The car was discovered the following morning. The victim's co-workers spotted it not far from the place it had been stolen from. Mazda 323 was parked, properly locked, only a radio was missing inside. “Police officers in charge of the case checked many possible scenarios. They even came to suspect that the victim might have simply forgotten where he'd parked the car. However, the version was refuted by footage of a nearby gas station security cameras. The officers saw a man pushing the car into the gas station and filling it up,” Ms Smagriūnienė continues.

The man was certainly not the owner of the car. Who was he then? “It turns out, that R.A. was a colleague of the owner. He'd noted that his co-worker kept leaving his car keys in an unlocked locker and couldn't resist the temptation to borrow them during a lunch break. Unfortunately, he didn't go far, as the car ran out of gas.

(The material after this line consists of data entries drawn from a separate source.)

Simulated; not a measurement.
{"formula": "Mn(PF6)2", "space_group": "P-1", "property": "magnetic ground state among collinear orders", "method": {"name": "r²SCAN+U+rVV10 (U = 1.7 eV on Mn)", "program": "dft", "known_error": "On oxides and halides with a U in our tests, it told rightly whether a magnet has a net moment or is an antiferromagnet in 158 of 184, missed measured ordered moments by 0.3 μB on average, and gave an order to 10 of 11 that really have none. Its competing phases and elements may have used any of our builds. Put on one zero, their energies agreed within 0.13 meV per atom in nine of ten, but about one magnetic run in fifty ended in another state."}, "notes": ["The moments are spins alone, and a site's is that within a sphere whose radius is about 0.4 of its atom's shortest bond.", "In our tests on five chlorides and bromides, the gap in r²SCAN with a U was up to 1.5 eV too narrow. We have tested no fluoride, whose gap may be several eV too narrow."], "caution": "Some of these results are doubtful; see the notes after them.", "structure": {"cell": {"a": 4.787, "b": 5.199, "c": 8.165, "alpha": 74.35, "beta": 90.19, "gamma": 62.11}, "sites": [["Mn", "1a", 0, 0, 0], ["P", "2i", 0.2504, 0.5103, 0.7375], ["F", "2i", -0.0039, 0.7179, 0.574], ["F", "2i", 0.0045, 0.712, 0.8562], ["F", "2i", 0.0791, 0.2895, 0.788], ["F", "2i", 0.4157, 0.7145, 0.7163], ["F", "2i", 0.5057, 0.714, 0.3522], ["F", "2i", 0.5039, 0.7171, 0.0714]], "relaxed_in": "r²SCAN+U+rVV10 (U = 1.7 eV on Mn)", "starting_structure": "a guess, made by putting other elements into another crystal's structure, and relaxing or resizing it with learned potentials"}, "values": {"magnetic_order": "antiferromagnetic", "kind_of_order_is_decided_in_this_method": true, "net_moment_μB_per_formula_unit": 0.0, "site_moments_μB": {"Mn": [4.31, -4.31]}, "list_of_orders": [{"order": "the ground state's order (spins opposed in none of the Mn–Mn pairs at 4.79 Å, all at 5.16 Å and all at 8.16 Å)", "energy_meV_per_magnetic_atom": -0.7}, {"order": "spins opposed in none of the Mn–Mn pairs at 4.79 Å, all at 5.16 Å and none at 8.16 Å", "energy_meV_per_magnetic_atom": -0.7}, {"order": "spins opposed in all of the Mn–Mn pairs at 4.79 Å, none at 5.16 Å and all at 8.16 Å", "energy_meV_per_magnetic_atom": -0.4}, {"order": "spins opposed in all of the Mn–Mn pairs at 4.79 Å, none at 5.16 Å and none at 8.16 Å", "energy_meV_per_magnetic_atom": -0.4}, {"order": "parallel spins", "energy_meV_per_magnetic_atom": 0}]}, "ground_state": {"method": "r²SCAN+U+rVV10", "program": "dft", "energy_above_hull_meV_per_atom": 0}, "notes_on_the_results": {"notes": ["By their coarse meshes of k-points, the list's energies can be several meV off.", "The lowest orders that were compared lie within 1 meV per magnetic atom of each other, so in this method the crystal would order only below about 10 K, if at all, unless other pairs of spins couple more strongly.", "Spins are parallel out to 4.79 Å, and opposed in all of the Mn–Mn pairs at 5.16 Å and in all at 5.20 Å. The spins form alternating (011) layers, 4.4 Å apart.", "This is the lowest state found from eight collinear starts. The list's distances and energies, per Mn, are from rougher runs with fewer k-points, on the structure relaxed from parallel spins. With the full k-points, and relaxed only where that promised a gain, this state lies 0.7 meV per Mn below parallel spins. Relaxing this order promised next to no gain, so its structure is the one to which the parallel start relaxed. The list leaves out further states, from −0.4 up."]}}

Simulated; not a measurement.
{"formula": "DyPd2Ge2", "space_group": "I4/mmm", "property": "plasma frequency and Fermi velocity", "method": {"name": "r²SCAN", "program": "Our DFT code and BoltzTraP2 26.3.1", "known_error": "In our tests on 28 metals, its plasma frequencies missed the measured ones by 13% in the median and were mostly too high, most of all in the magnets Fe and FeSn, at 1.7 and 2.6 times the measured."}, "notes": ["BoltzTraP2 interpolated the bands from 210 irreducible k-points. The sums over the Fermi surface are at 300 K, without spin–orbit coupling. The plasma frequency is Drude's, unscreened. All electrons are taken to have one mean free path λ, which isn't calculated. Correlations that make electrons heavier are left out.", "The remaining notes are on the crystal's structure and ground state.", "Dy is calculated as trivalent, with its 4f electrons held in the core, so their moment and levels are left out. Its PAW file is pslibrary's, regenerated with an added f projector that was set by agreement with VASP."], "caution": "The crystal's structure or ground state is in some doubt; see the notes after the results.", "structure": {"cell": {"a": 4.223, "c": 10.142}, "sites": [["Dy", "2a", 0, 0, 0], ["Pd", "4d", 0, 0.5, 0.25], ["Ge", "4e", 0, 0, 0.3811]], "relaxed_in": "r²SCAN", "starting_structure": "a calculated one from the Materials Project"}, "values": {"plasma_frequency_eV": 5.51, "rms_fermi_velocity_1e5_m_per_s": 6.89, "resistivity_times_mean_free_path_1e-16_ohm_m2": 11.5, "lowest_plasma_frequency_eV": 4.66, "highest_plasma_frequency_eV": 6.91, "resistivity_times_mean_free_path_along_best_axis_1e-16_ohm_m2": 7.77, "resistivity_times_mean_free_path_along_worst_axis_1e-16_ohm_m2": 15.2}, "ground_state": {"method": "r²SCAN", "program": "our DFT code", "energy_above_hull_meV_per_atom": 0, "magnetic_order_without_4f_moments": "none"}, "notes_on_the_results": {"notes": ["The plasma frequency is 4.66 eV in the ab plane and 6.91 along c, with a root mean square of 5.51. On their own k-mesh, these sums have 0.44 states per eV and atom at the Fermi level.", "The resistivity times λ is 15.2 × 10⁻¹⁶ Ω m² in the ab plane and 7.77 along c, with a harmonic mean of 11.5.", "The remaining notes are on the crystal's structure and ground state.", "Learned potentials relaxed some other structures of this formula and put them higher, and DFT didn't calculate them, so one may still be lower."]}, "run_times": {"this_property": ["Our DFT code, r²SCAN single point with band energies, 3 runs (5 atoms, 512 k-points): from 12 s (bands at 89 k-points) to 18 s (bands at 320 k-points) on 4 vCPUs (AMD EPYC), summing to 46 s.", "BoltzTraP2, band interpolation and Boltzmann transport, 2 runs (5 atoms, 4 bands): 8 s (89 irreducible k-points) and 8 s (210 irreducible k-points) on 4 vCPUs (AMD EPYC).", "Together these used 4.1 vCPU-minutes."]}}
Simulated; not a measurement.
{"formula": "Cr2AlB2", "space_group": "Cmmm", "property": "magnetic moments under pressure", "method": {"name": "r²SCAN, from cells of slightly less and more volume with the shape and atoms relaxed, at 0 K", "program": "dft", "known_error": "In our tests of r²SCAN on three strongly magnetic metals, the net moment's fall with pressure was within 12% of the measured one in two of them, but three times too small in YFe₂, and in 29 crystals whose d ln m/d ln V was 1 or more, another meta-GGA found no magnetic order in half, and typically differed by a factor of two in the rest."}, "notes": ["The remaining notes are on the crystal's structure and ground state.", "r²SCAN can give a metal moments that are too large, or that the real one lacks, and can choose the wrong order."], "structure": {"cell": {"a": 2.917, "b": 10.998, "c": 2.928}, "sites": [["Cr", "4i", 0, 0.1478, 0], ["Al", "2c", 0.5, 0, 0.5], ["B", "4j", 0, 0.2945, 0.5]], "relaxed_in": "r²SCAN", "starting_structure": "a calculated one from the Materials Project"}, "values": {"log_moment_slope_with_log_volume": 6.89, "hydrostatic_bulk_modulus_GPa": 205}, "ground_state": {"method": "r²SCAN", "program": "dft", "energy_above_hull_meV_per_atom": 0, "magnetic_order": "antiferromagnetic"}, "notes_on_the_results": {"notes": ["With 2% less and more volume (steps of 0.02 in ln V), and the shape and atoms relaxed, in the same magnetic order, the pressure changes by +4.30 and −3.88 GPa, which is a bulk modulus of 205 GPa. Each 1% of volume changes a by 0.29%, b by 0.32% and c by 0.39%.", "The integral of the spin density's size, which is 0.41 μB per atom, changes by −14.15% when squeezed and by +13.42% when stretched, so d ln m/d ln V is 6.89."]}, "run_times": {"this_property": ["r²SCAN relaxation in a fixed cell, 7 runs (10 atoms, 1,008 k-points, spin-polarised): from 11 s (1 step) to 24 s (3 steps) on 16 vCPUs (AMD EPYC), summing to 2.3 min."]}}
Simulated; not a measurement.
{"formula": "C2H3KN10O3", "space_group": "P2_1/c", "property": "effective masses", "method": {"name": "r²SCAN+rVV10 without spin–orbit coupling or phonons, as the bare bands' conductivity masses, averaged over each edge's carriers at 300 K", "program": "The DFT code and BoltzTraP2 26.3.1"}, "notes": ["A carrier's mass is the harmonic mean over directions.", "The distance to the next band is the least at one k-point, among the states within 0.1 eV of the edge.", "A density-of-states mass gives the effective density of states at 300 K, and can lie under the conductivity mass where a band isn't parabolic.", "Values are capped at 50 mₑ. A heavier mass is only rough, and the interpolation's noise can make it far too light.", "Coordinates of k are in the reciprocal axes of the conventional cell.", "The remaining notes are on the crystal's structure and ground state.", "The gap in r²SCAN+rVV10 is typically 20 to 30% too narrow, by our tests."], "caution": "Some of these results are doubtful; see the notes after them.", "structure": {"cell": {"a": 6.187, "b": 18.073, "c": 7.691, "beta": 97.17}, "sites": [["K", "4e", 0.1898, 0.0024, 0.2016], ["C", "4e", 0.1032, 0.1769, 0.4214], ["C", "4e", 0.3558, 0.2347, 0.7939], ["O", "4e", 0.0933, 0.6076, 0.459], ["O", "4e", 0.2778, 0.0522, 0.8688], ["O", "4e", 0.4969, 0.6055, 0.7857], ["N", "4e", 0.0321, 0.7238, 0.0154], ["N", "4e", 0.0628, 0.1057, 0.456], ["N", "4e", 0.105, 0.6076, 0.9551], ["N", "4e", 0.1573, 0.6773, 0.94], ["N", "4e", 0.2615, 0.1731, 0.8465], ["N", "4e", 0.2741, 0.1972, 0.3309], ["N", "4e", 0.3536, 0.1087, 0.8075], ["N", "4e", 0.3995, 0.1436, 0.27], ["N", "4e", 0.4527, 0.6773, 0.3006], ["N", "4e", 0.4714, 0.7486, 0.7904], ["H", "4e", 0.0162, 0.6465, 0.5129], ["H", "4e", 0.2125, 0.6319, 0.4105], ["H", "4e", 0.2875, 0.6968, 0.8736]], "relaxed_in": "r²SCAN+rVV10", "starting_structure": "a measured one from the Crystallography Open Database"}, "values": {"electron_mass_mₑ": 19, "electron_masses_by_direction_mₑ": {"at 2° from the normal to the bc plane": 11, "along b": 20, "at 2° from c": "over 50"}, "electron_density_of_states_mass_mₑ": 15, "effective_density_of_conduction_states_at_300_K_per_cm3": 1.4e+21, "conduction_bottom_at": "Γ", "distance_to_the_next_conduction_band_eV": 0.0, "hole_mass_mₑ": 7.9, "hole_masses_by_direction_mₑ": {"at 13° from [10−1]": 4.0, "along [101]": 9.3, "along b": 39}, "hole_density_of_states_mass_mₑ": 6.8, "effective_density_of_valence_states_at_300_K_per_cm3": 4.4e+20, "valence_top_at": "zone-boundary point k = (0.5, 0, 0)", "distance_to_the_next_valence_band_eV": 0.0}, "ground_state": {"method": "r²SCAN+rVV10", "program": "dft", "energy_above_hull_meV_per_atom": 454, "magnetic_order": "none"}, "notes_on_the_results": {"notes": ["Electrons, whose edge lies at Γ: 11.2 mₑ at 2° from the normal to the bc plane, 19.9 along b and 60 at 2° from c, with a harmonic mean of 19.2. Their density-of-states mass, with all bands and valleys, is 14.8 mₑ. At the edge's own wavevector, the next band lies 0.03 eV higher. Among the states within 0.1 eV of the edge, that vertical distance falls to zero.", "The interpolation failed our checks on a uniform k-mesh of 72 points, so these masses are from one of 180, with any finer points near the band edges."], "on_the_method": {"known_error": "We have no test on bands as narrow as its electrons' and holes', whose masses depend strongly on the functional, and whose real carriers often hop as small polarons."}}, "run_times": {"this_property": ["r²SCAN+rVV10 single point with band energies, 9 runs (76 atoms, 12 k-points): from 22 s (bands at 29 k-points) to 2.1 min (bands at 320 k-points) on 16 vCPUs (AMD EPYC), summing to 13 min.", "BoltzTraP2, band interpolation and Boltzmann transport, 2 runs (76 atoms, 12 bands): 4 s (134 irreducible k-points) and 7 s (751 irreducible k-points) on 4 vCPUs (Intel Xeon).", "Together these used 3.6 vCPU-hours."]}}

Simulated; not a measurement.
{"formula": "Y8Al", "space_group": "I4/mmm", "property": "orbital make-up of the electronic states", "method": {"name": "r²SCAN, with Löwdin's projections of the states", "program": "our DFT code", "known_error": "In our tests on 61 crystals, our DFT code and VASP agreed within 0.05 eV on a centre and 1 point on a share nine times in ten, but another choice of orbitals often changes a share by 10 to 60% of itself, and typically moves a centre by 0.1 eV, or by 0.3 for an early metal's d and 0.7 for a metal's p."}, "notes": ["Our DFT code projects the states on free atoms' orbitals, made orthogonal by Löwdin's method, and our own script averages over energy, so counts and shares are approximate.", "A shell's centre is the mean energy of the middle 80% of its filled states, over all its element's atoms, and its marks are the means around their 10% and 90% points. Its count includes its share of the bonds, so a formally empty shell has one too.", "Energies are from the Fermi level, and states are counted down to −17 eV. A shell may have gaps between its marks, so its centre is a mean and needn't be a level. Weight in a distant band can pull a mark far out, and the centre too.", "Densities of states are of both spins, and are converged to about 5%, except beside narrow peaks and in dips. Those at the Fermi level are averaged over about 0.1 eV, so beside a steep edge they take in its tail.", "The rest of the states lies in shells that aren't named, such as most elements' outer s, or in no orbital, as between the atoms. Most metals' empty p shells aren't projected on, so their neighbours' counts and shares take in part of that weight.", "The d shell of Y is wide enough to take in part of the neighbours' states, so its weight in the filled states and at the Fermi level can be too high."], "caution": "The crystal's structure or ground state is in some doubt; see the notes after the results.", "values": {"filled_shells": {"Y 4d": {"electrons_per_atom": 2.0, "centre_eV": -0.98, "lower_mark_eV": -2.3, "upper_mark_eV": -0.2}, "Al 3p": {"electrons_per_atom": 2.5, "centre_eV": -1.51, "lower_mark_eV": -3.0, "upper_mark_eV": -0.4}}, "states_at_the_fermi_level_per_eV_per_atom": 1.06, "mean_states_per_eV_per_atom_in_ranges_from_the_fermi_level": {"−1.5 to 0 eV": 1.16, "−0.3 to 0 eV": 1.25, "0 to 0.3 eV": 1.16, "0 to 1.5 eV": 1.31}, "shares_at_the_fermi_level_percent": {"Y 4d": 85, "Al 3p": 4, "the rest": 11}, "states_at_the_fermi_level_per_eV_per_atom_of_its_element": {"Y 4d": 1.01, "Al 3p": 0.43}}, "structure": {"cell": {"a": 10.766, "c": 4.832}, "sites": [["Y", "8h", 0.3414, 0.3414, 0], ["Y", "8i", 0.3307, 0, 0], ["Al", "2a", 0, 0, 0]], "relaxed_in": "r²SCAN", "starting_structure": "a calculated one from the Alexandria database"}, "ground_state": {"method": "r²SCAN", "program": "our DFT code", "energy_above_hull_meV_per_atom": 108, "magnetic_order": "antiferromagnetic", "kind_of_order_is_decided_in_this_method": false}, "notes_on_the_results": {"notes": ["Within 1.5 eV of the Fermi level the density of states, per eV and atom and averaged over about 0.1 eV, is highest (1.51) at +1.20 eV. Within 1.5 eV of the Fermi level it is lowest (0.97) at the lower end of that range.", "The remaining notes are on the crystal's structure and ground state.", "The magnetic order is undecided, since the lowest states are too close to rank with confidence. DFT often gives a metal weak moments that the real one lacks, so this one's may not be real.", "In its magnetic order, a distortion strains the crystal by up to 0.2% and shifts atoms by up to 0.01 Å, which is averaged out in the structure that is given."]}, "run_times": {"this_property": ["Our DFT code, r²SCAN single point with density of states (18 atoms, 100 k-points, 648-point k-mesh for the density of states, spin-polarised): 9.2 min on 16 vCPUs (AMD EPYC)."]}}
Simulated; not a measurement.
{"formula": "NbVMo2", "space_group": "Fm-3m", "property": "orbital make-up of the electronic states", "method": {"name": "r²SCAN, with Löwdin's projections of the states", "program": "our DFT code", "known_error": "In our tests on 61 crystals, our DFT code and VASP agreed within 0.05 eV on a centre and 1 point on a share nine times in ten, but another choice of orbitals often changes a share by 10 to 60% of itself, and typically moves a centre by 0.1 eV, or by 0.3 for an early metal's d and 0.7 for a metal's p."}, "notes": ["Our DFT code projects the states on free atoms' orbitals, made orthogonal by Löwdin's method, and our own script averages over energy, so counts and shares are approximate.", "A shell's centre is the mean energy of the middle 80% of its filled states, over all its element's atoms, and its marks are the means around their 10% and 90% points. Its count includes its share of the bonds, so a formally empty shell has one too.", "Energies are from the Fermi level, and states are counted down to −17 eV. A shell may have gaps between its marks, so its centre is a mean and needn't be a level. Weight in a distant band can pull a mark far out, and the centre too.", "Densities of states are of both spins, and are converged to about 5%, except beside narrow peaks and in dips. Those at the Fermi level are averaged over about 0.1 eV, so beside a steep edge they take in its tail.", "The rest of the states lies in shells that aren't named, such as most elements' outer s, or in no orbital, as between the atoms. Most metals' empty p shells aren't projected on, so their neighbours' counts and shares take in part of that weight."], "structure": {"cell": {"a": 6.283}, "sites": [["Nb", "4a", 0, 0, 0], ["V", "4b", 0.5, 0.5, 0.5], ["Mo", "8c", 0.25, 0.25, 0.25]], "relaxed_in": "r²SCAN", "starting_structure": "a calculated one from the Alexandria database"}, "values": {"filled_shells": {"Nb 4d": {"electrons_per_atom": 4.3, "centre_eV": -2.24, "lower_mark_eV": -3.9, "upper_mark_eV": -0.6}, "V 3d": {"electrons_per_atom": 3.8, "centre_eV": -1.52, "lower_mark_eV": -3.3, "upper_mark_eV": -0.4}, "Mo 4d": {"electrons_per_atom": 5.3, "centre_eV": -2.07, "lower_mark_eV": -3.8, "upper_mark_eV": -0.6}}, "states_at_the_fermi_level_per_eV_per_atom": 0.6, "mean_states_per_eV_per_atom_in_ranges_from_the_fermi_level": {"−1.5 to 0 eV": 1.33, "−0.3 to 0 eV": 0.8, "0 to 0.3 eV": 0.56, "0 to 1.5 eV": 0.58}, "shares_at_the_fermi_level_percent": {"Mo 4d": 37, "V 3d": 26, "Nb 4d": 16, "the rest": 21}, "states_at_the_fermi_level_per_eV_per_atom_of_its_element": {"Nb 4d": 0.38, "V 3d": 0.62, "Mo 4d": 0.45}}, "ground_state": {"method": "r²SCAN", "program": "our DFT code", "energy_above_hull_meV_per_atom": 36, "magnetic_order": "none"}, "notes_on_the_results": {"notes": ["Within 1.5 eV of the Fermi level the density of states, per eV and atom and averaged over about 0.1 eV, is highest (1.90) at −0.70 eV. It stays above half of that from −2.38 to −0.23 eV, which reaches beyond those 1.5 eV. Within 1.5 eV of the Fermi level it is lowest (0.37) at +0.65 eV.", "The remaining notes are on the crystal's structure and ground state.", "Another structure of this formula, one from Alexandria in space group Pmma, lies 8 meV per atom below the crystal."]}, "run_times": {"this_property": ["Our DFT code, r²SCAN single point with density of states (4 atoms, 10×10×10 k-mesh, 18×18×18 k-mesh for the density of states): 12 s on 4 vCPUs (Intel Xeon)."]}}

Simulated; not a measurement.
{"formula": "PbNiSi2O6", "space_group": "C2/c", "property": "effective masses", "method": {"name": "r²SCAN+U without spin–orbit coupling or phonons, as the bare bands' conductivity masses, averaged over each edge's carriers at 300 K", "program": "The DFT code and BoltzTraP2 26.3.1"}, "notes": ["A carrier's mass is the harmonic mean over directions.", "The distance to the next band is the least at one k-point, among the states within 0.1 eV of the edge.", "Spin–orbit coupling on its heavy atoms can change the masses markedly.", "The moments are held in their order, which a real crystal may have lost at 300 K. Another order, even of nearly the same energy, can halve or double a heavy mass.", "Values are capped at 50 mₑ. A heavier mass is only rough, and the interpolation's noise can make it far too light.", "These masses can depend strongly on the U, and with the same U two codes differed by a quarter in one of our tests. Real carriers in such a crystal may hop as small polarons, which are left out.", "The remaining notes are on the crystal's structure and ground state.", "In our tests on oxides of divalent Mn or Ni, the gap in r²SCAN with a U was mostly too narrow, by up to 1.8 eV.", "r²SCAN+U can choose the wrong magnetic order, or give one to a crystal that really has none."], "caution": "Some of these results are doubtful; see the notes after them.", "values": {"electron_mass_mₑ": 22, "electron_masses_by_direction_mₑ": {"along b": 13, "at 5° from a": 23, "at 5° from the normal to the ab plane": "over 50"}, "electron_density_of_states_mass_mₑ": 12, "effective_density_of_conduction_states_at_300_K_per_cm3": 1e+21, "distance_to_the_next_conduction_band_of_its_spin_eV": 0.0, "hole_mass_mₑ": 1.8, "hole_masses_by_direction_mₑ": {"at 23° from the normal to the ab plane": 0.78, "at 2° from [10−1]": 2.8, "along b": 30}, "hole_density_of_states_mass_mₑ": 3.1, "effective_density_of_valence_states_at_300_K_per_cm3": 1.4e+20, "distance_to_the_next_valence_band_of_its_spin_eV": 0.0}, "structure": {"cell": {"a": 9.903, "b": 9.231, "c": 5.317, "beta": 105.11}, "sites": [["Pb", "4e", 0, 0.2102, 0.25], ["Ni", "4e", 0, 0.5944, 0.25], ["Si", "8f", 0.2171, 0.0895, 0.7879], ["O", "8f", 0.1129, 0.4213, 0.1355], ["O", "8f", 0.147, 0.2452, 0.712], ["O", "8f", 0.161, 0.0148, 0.0244]], "relaxed_in": "r²SCAN+U (U = 2.4 eV on Ni)", "starting_structure": "a calculated one from the Open Quantum Materials Database"}, "ground_state": {"method": "r²SCAN+U", "program": "dft", "energy_above_hull_meV_per_atom": 20, "magnetic_order": "antiferromagnetic"}, "notes_on_the_results": {"notes": ["Electrons: 12.7 mₑ along b, 22.9 at 5° from a and 58 at 5° from the normal to the ab plane, with a harmonic mean of 21.5. Their density-of-states mass, with all bands and valleys, is 11.9 mₑ. At the edge's own wavevector, the next band of its spin lies 0.07 eV higher. Among the states within 0.1 eV of the edge, that vertical distance falls to zero.", "The magnetic cell is twice as large as the crystal's primitive cell. That folds the bands, so the next band can be the same one, brought from another wavevector."], "on_the_method": {"known_error": "We have no test on magnets or on bands as narrow as its electrons', whose masses depend strongly on the functional and the U, and whose real carriers often hop as small polarons."}}, "run_times": {"this_property": ["r²SCAN+U single point with band energies, 7 runs (40 atoms, 90 k-points, spin-polarised): from 60 s (bands at 44 k-points) to 3.3 min (bands at 160 k-points) on 16 vCPUs, summing to 15 min.", "BoltzTraP2, band interpolation and Boltzmann transport (40 atoms, 18 bands, 531 irreducible k-points): 8 s on 4 vCPUs (Intel Xeon).", "Together these used 4.0 vCPU-hours."]}}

He was forced to stop at a gas station and fill it up. After that, however, the car started breaking down, so R.A. decided to get rid of it. He took out a radio, locked the door and, upon returning to work, left the keys where he'd found them,” she concludes the story.

In the end, the rightful owner got his car and his radio back. The police found it in one of town's pawnshops.

Sheepish adventure

Once, a man and his lady friend decided to take a sheep from a field belonging to an Utena farmer.

Both rustlers where drunk and the whole process made the woman sleepy. She dozed off and the man, gentlemanly enough not to leave his accomplice in the fields, nor willing to give up the steal, found himself a barrow, put the sheep inside and boosted his lady friend up on top. And so he strolled along country roads until local inhabitants took pity in the toiling man and called the police.